Enhancement of Ferromagnetism in CeO2 Nanoparticles by Nonmagnetic Cr3+ Doping

This study presents the effect of Cr3+ on the formation of ferromagnetism in Cr-doped CeO2 nanoparticles (NPs). Systematic synchrotron X-ray spectroscopy analysis was utilized to investigate the defects in CeO2 NPs. X-ray absorption spectrum (XAS) revealed that the magnetic properties are correlated to the type and structure of defects. Both concentration of Ce3+ and the oxygen vacancy increased with increasing the content of Cr3+. The magnetism raises as the Cr increases and reaches maximum at Cr3+ approximate to 11% and, in turn, diminishes beyond this value. Interestingly, X-ray magnetic circular dichroism (XMCD) results indicate that ferromagnetism was contributed mainly by Ce3+ ions but not Cr3+. With comparing to the concentration dependence of Ce3+ in reduced undoped CeO2 nanoparticles, the relationships between the defects and magnetism were unraveled.
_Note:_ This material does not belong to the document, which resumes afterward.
{"formula": "the reaction AlHF2* → AlF2* + H* on Al/Rh-terminated RhAl(110)", "xc": "harmonic transition-state theory on RPBE//rev-vdW-DF2", "log10 of the forward rate constant in s⁻¹ at 200 °C": 13.0, "log10 of the forward rate constant in s⁻¹ at 300 °C": 13.1, "log10 of the forward rate constant in s⁻¹ at 400 °C": 13.1, "common logarithm of the rate constant of the back reaction in s⁻¹ per site, at 300 °C and unit coverages": 12.8, "log10 of the reaction probability per gas-surface collision at 300 °C": 0.0}
{"formula": "reaction Al(CH3CH(CH2)CH3)3* + Ti(N(CH3)2)2Cl2* → Al(CH3CH(CH2)CH3)3Cl* + Ti(N(CH3)2)2Cl* on Al-terminated Al3Ti(110)", "xc": "harmonic transition-state theory on rev-vdW-DF2", "remark": "this method missed its lab check on barriers", "log10 of the forward reaction rate per site in s⁻¹ at unit coverages and 200 °C": 8.8, "log10 of the forward reaction rate per site in s⁻¹ at unit coverages and 300 °C": 9.9, "log10 of the forward reaction rate per site in s⁻¹ at unit coverages and 400 °C": 10.6, "common logarithm of the rate constant of the back reaction in s⁻¹ per site, at 300 °C and unit coverages": 8.0}
{"formula": "CH₃CHCH₂* → CH₃CHCH* + H* on the Si-terminated NbSi₂(101̄2) surface", "xc": "harmonic transition-state theory on rev-vdW-DF2", "remark": "this method missed its lab check on barriers", "log10 of the forward rate constant in s⁻¹ at 200 °C": 5.8, "log10 of the forward rate constant in s⁻¹ at 300 °C": 7.1, "log10 of the forward rate constant in s⁻¹ at 400 °C": 8.0, "common logarithm of the rate constant of the back reaction in s⁻¹ per site, at 300 °C and unit coverages": 3.5, "log10 of the reaction probability per gas-surface collision at 300 °C": -1.7}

The magnetism of CeO2 NPs was closely related to the oxygen deficiency. The major effect of doping Cr3+ on the formation of ferromagnetism in CeO2 nanoparticles is introducing the high degree of oxygen deficiency caused by the concomitant formation of Cr3+-V-O-Ce3+ bondings. At last, it is suggested that the higher M-s value may be attributed to lattice distortion caused by the smaller size of Cr3+.